Time passes. President Kennedy is assassinated; man walks on the moon. There's the Vietnam War. By this time we know that short, thick-waisted Dana Dickerson, who really should be one of the Plank sisters, is extremely interested in farming, just like Edwin Plank. She's also, by now, a lesbian. Tall, blond, thin Ruth Plank, who really should be a Dickerson, has fallen in love with the Dickerson son, Ray, who has "a wild, birdlike grace." The reader knows this is a bad idea because they're brother and sister, but that's what plots are made of.

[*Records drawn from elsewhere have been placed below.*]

DFT results

DFT-PBEsol predicts that Ni4 Pd3 Pt1 [I4/mmm] ((001) biaxial strain, ε = -3%) has a mean atomic volume of 12.4 A^3/atom. DFT (r2SCAN) predicts that CsICl6 [R-3] (-1.5% biaxial strain in the (0001) plane) has a mean atomic volume of 30.5 A^3/atom. PET-OMat-S (machine-learned potential) predicts that Co2 Ge4 Ti3 [C2/m] has a mean atomic volume of 14.9 A^3/atom. PET-OMat-S (machine-learned potential) predicts that Au1 In2 Ni1 [P3m1] has a mean atomic volume of 20.1 A^3/atom. HISS predicts that Ge1 Mn2 Sn1 [I4mm] ((001) biaxial strain, ε = +3%) has a mean atomic volume of 15.4 A^3/atom. In the lab, TaC (Fm-3m) shows a volume of 11.04 Å³/atom (diffraction). TM gives TaC [Cmcm] a mean atomic volume of 12.0 A^3/atom. DFT-PBEsol gives NaTi2Cl6 [P-31m] (remark: doubtful: it relaxed to a cell whose proportions differ from the given one's by over 8%) a mean atomic volume of 22.9 A^3/atom. MACE-MPA-0+D3(BJ) (machine-learned potential) gives MgSnSb2O8 [C2/m] a mean atomic volume of 13.5 A^3/atom. DFT (r2SCAN) gives Si4 V1 [Im-3m] a mean atomic volume of 15.8 A^3/atom. When unstrained In3S4 (Fd-3m) is measured, the volume is 22.02 Å³/atom (diffraction). vdW-DF-cx gives In3S4 [Cmmm] (-1% uniaxial strain along [010]) a mean atomic volume of 22.8 A^3/atom. DFT-PBEsol gives Ni1 Pt2 Si3 Ti3 [P3m1] (+1% [11-20] uniaxial strain) a mean atomic volume of 15.8 A^3/atom. PET-OMat-S (machine-learned potential) gives Bi1 F6 V1 [Fm-3m] a mean atomic volume of 19.3 A^3/atom.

DFT results

| Crystal | Space group | Case | Functional | Magnetic moment per atom [μB per atom] |
|---|---|---|---|---|
| MnCuSe₂ | P4̄m2, #115 | - | HSE | 1.00 |
| PrIrPt | Imma, #74 | -1% uniaxial strain along [100] | MVS | 0.75 |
PbCaZr2O6 [P4/mmm] by AM05 => calculated energy band gap 2.88 eV
Ca3AsSb [Pm-3m, cubic], -1.2% uniaxial strain along [110] by PBEsol (remark: without LO-TO splitting) => highest phonon wavenumber at q = 0 (without LO–TO splitting) 322 cm-1
Al3NPAs [P3m1] by MACE-MPA-0 (machine-learned potential) => G_VRH 33.28 GPa, Young's modulus (Voigt–Reuss–Hill average) 89.22 GPa, elastic stiffness coefficient c11 128.8 GPa, elastic stiffness coefficient c12 74.18 GPa, elastic stiffness coefficient c13 58.45 GPa, elastic stiffness coefficient c33 209.3 GPa
ZnCdMg6Se8 [Cmmm, orthorhombic] by LDA => lowest zone-center optical phonon frequency (negative if imaginary) -35.98 cm-1
TiSnPb2O6 [P4/mmm, tetragonal], at 6 GPa by PBEsol => V/N 12.4 Å^3/atom
ZnMgO2 [Pmn21, orthorhombic], +1% biaxial strain in the (001) plane by PBEsol => lattice parameter a 3.301 Å, lattice constant b 5.527 Å, cell length c 5.453 Å, density 4.062 g/cm3, average distance from each atom to its closest neighbor 1.953 Å, minimum first-shell distance around O 1.951 Å
MnCd2O4 [Fmmm, orthorhombic] by PBEsol => E_form -1.24 eV per atom
Hf4ZrC2N3 [Imm2], +1% biaxial strain in the (001) plane by MACE-MPA-0 (machine-learned potential) => E_strain 4.292 meV per atom, mean in-plane stress σ∥ (positive = tensile) 5.608 GPa
PtMgO2 [R-3m, rhombohedral] by r2SCAN (remark: doubtful: it includes the strain energy of another functional's geometry) => E_form -1.05 eV per atom
Ga4TeSeS2, two-dimensional crystal, +4% biaxial strain in its plane by r2SCAN+D3(BJ) (remark: doubtful) => mh* (harmonic average over directions) 1.576 m_0
NiPdPtMn [Pmmm, orthorhombic] by r2SCAN => calculated energy band gap 0.00 eV
GeSb2Te4, sheet, +3% biaxial strain in its plane by WC (remark: doubtful) => electron affinity (EA) 4.84 eV
Ca3AsBr3 [Pm-3m, cubic] by r2SCAN => ν (Hill average) 0.227, polycrystalline longitudinal elastic wave velocity vl 4.561 km s⁻¹, aggregate shear-wave velocity VS 2.709 km s⁻¹, Debye temperature (elastic) 288.1 K
alpha-cristobalite SiO2 [P43212], at 2.5 GPa by PBEsol (remark: doubtful) => mh* (harmonic average over directions) 2.015 m_0
La5Sb3 [P63/mcm] by PBE => V/N 33.0 Å^3/atom
Hf2GeO6 [P-3m1] by PBE => E_form -2.61 eV per atom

Computed values

When Cr2AuN (Pmmn) is calculated with r²SCAN (remark: not the ground state; doubtful), the mean density of states in a window of roughly ±0.2 eV centred on E$_F$ is 0.828 states/eV per atom.

When Lu$_2$WMo (No. 99) (-3% biaxial strain in the (100) plane) is calculated with LDA, the mean density of states in a window of roughly ±0.2 eV centred on E$_F$ is 0.847 states/eV per atom and the mean carrier speed at the Fermi energy is 3.425 10⁵ m/s.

{"compound": "YFe2Si2", "space_group": "I4/mmm", "system": "Sb substitutional on Si, 1 out of 10", "method": "PBEsol", "lattice parameter a [Å]": 3.947, "c [Å]": 9.553, "mean dopant-site bond length (CN = 5) [Å]": 2.461, "volumetric strain based on volume per atom [%]": 2.751}
{"compound": "IrO2", "space_group": "P42/mnm", "method": "PBEsol", "lattice parameter a [Å]": 4.479, "c [Å]": 3.157, "volumetric mass density [g/cc]": 11.76, "average nearest-neighbor distance ⟨dNN⟩ [Å]": 1.956, "minimum atomic pair distance r_min [Å]": 1.956, "experiment": "a = 4.498, c = 3.154 Å (tetragonal), density = 11.7 g/cm³"}
{"compound": "cuprostibite (Cu2Sb)", "method": "PBE", "lattice parameter a [Å]": 4.035, "c [Å]": 6.150, "volumetric mass density [g/cc]": 8.255, "average nearest-neighbor distance ⟨dNN⟩ [Å]": 2.620, "minimum atomic pair distance r_min [Å]": 2.598, "experiment": "a = 3.99, c = 6.09 Å (Cu2Sb type), density = 8.339 g/cm³"}
{"compound": "ScGa2AlN4", "space_group": "P-42m", "method": "PBEsol", "lattice parameter a [Å]": 4.579, "c [Å]": 4.516, "volumetric mass density [g/cc]": 4.690, "average nearest-neighbor distance ⟨dNN⟩ [Å]": 1.942, "mean bond length at the Al site for 4-fold coordination [Å]": 1.909}
{"compound": "GdPd2P2", "space_group": "I4/mmm", "method": "PBE", "lattice parameter a [Å]": 4.124, "c [Å]": 9.929, "volumetric mass density [g/cc]": 8.497, "average nearest-neighbor distance ⟨dNN⟩ [Å]": 2.502, "minimum atomic pair distance r_min [Å]": 2.218, "experiment": "a = 4.08, c = 9.86 Å (ThCr2Si2-type tetragonal, 300 K, powder XRD)"}
{"compound": "HfPdSi", "space_group": "Pnma", "system": "Ta substitutional on Hf, dopant: Ta, 25%", "method": "PBE", "lattice parameter a [Å]": 6.544, "unit cell dimension b [Å]": 3.868, "c [Å]": 7.568, "mean dopant-site bond length (CN = 15) [Å]": 3.018, "volumetric strain based on volume per atom [%]": -1.819}
{"compound": "Sr3MgNb2O9", "space_group": "P-3m1", "method": "PBE", "lattice parameter a [Å]": 5.705, "c [Å]": 7.004, "volumetric mass density [g/cc]": 5.190, "average nearest-neighbor distance ⟨dNN⟩ [Å]": 2.145, "mean bond length at the Sr site for 12-fold coordination [Å]": 2.855, "experiment": "a = 5.681, c = 6.942 Å (powder X-ray diffraction), density = 5.378 g/cm³ (hexagonal perovskite, ceramic, X-ray density)"}
{"compound": "InAg3O2", "space_group": "R-3m", "system": "Ni substitutional on In, 1 out of 4", "method": "PBE", "lattice parameter a [Å]": 6.522, "c [Å]": 9.297, "mean dopant-site bond length (CN = 2) [Å]": 1.788, "volumetric strain based on volume per atom [%]": -5.162}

The story is told in alternating chapters by Ruth and Dana, and another way you can tell they're half sisters is that they speak in exactly the same voice. It's an orderly, prim voice, and decidedly aggrieved. (Of course they would be aggrieved, since neither woman feels she's been loved by her "mother," and of course both women are right about that -- as far as they know.)

The plot is close to 100 percent implausible. Poor Ray Dickerson, for instance, has to be dumb enough that he doesn't recognize his own sister. Edwin, painted by both daughters as a paragon among men, commits an egregious crime against humanity with no particular motivation -- he just feels like doing it. (He also manages to have sex with his uninterested wife so close to the time of his escapade with Val Dickerson that the issue of both these sexual acts are born on the same day.) Most preposterous of all is a series of scenes from pages 147 to 150, where Ruth is "made" to do entirely unbelievable things. She explains it all away by this: "The world went dark. . . . I screamed and wept. . . . I know all kinds of things must have happened. . . . I could only believe I had lost my mind."

It's like those old movies that used to be made at Republic Studios, in which the hero is stuck outside the castle. He has to get in, but the castle is impregnable. Next scene: He's inside the castle. In novelistic terms, Ruth does something entirely unbelievable because the author wants her to. End of story.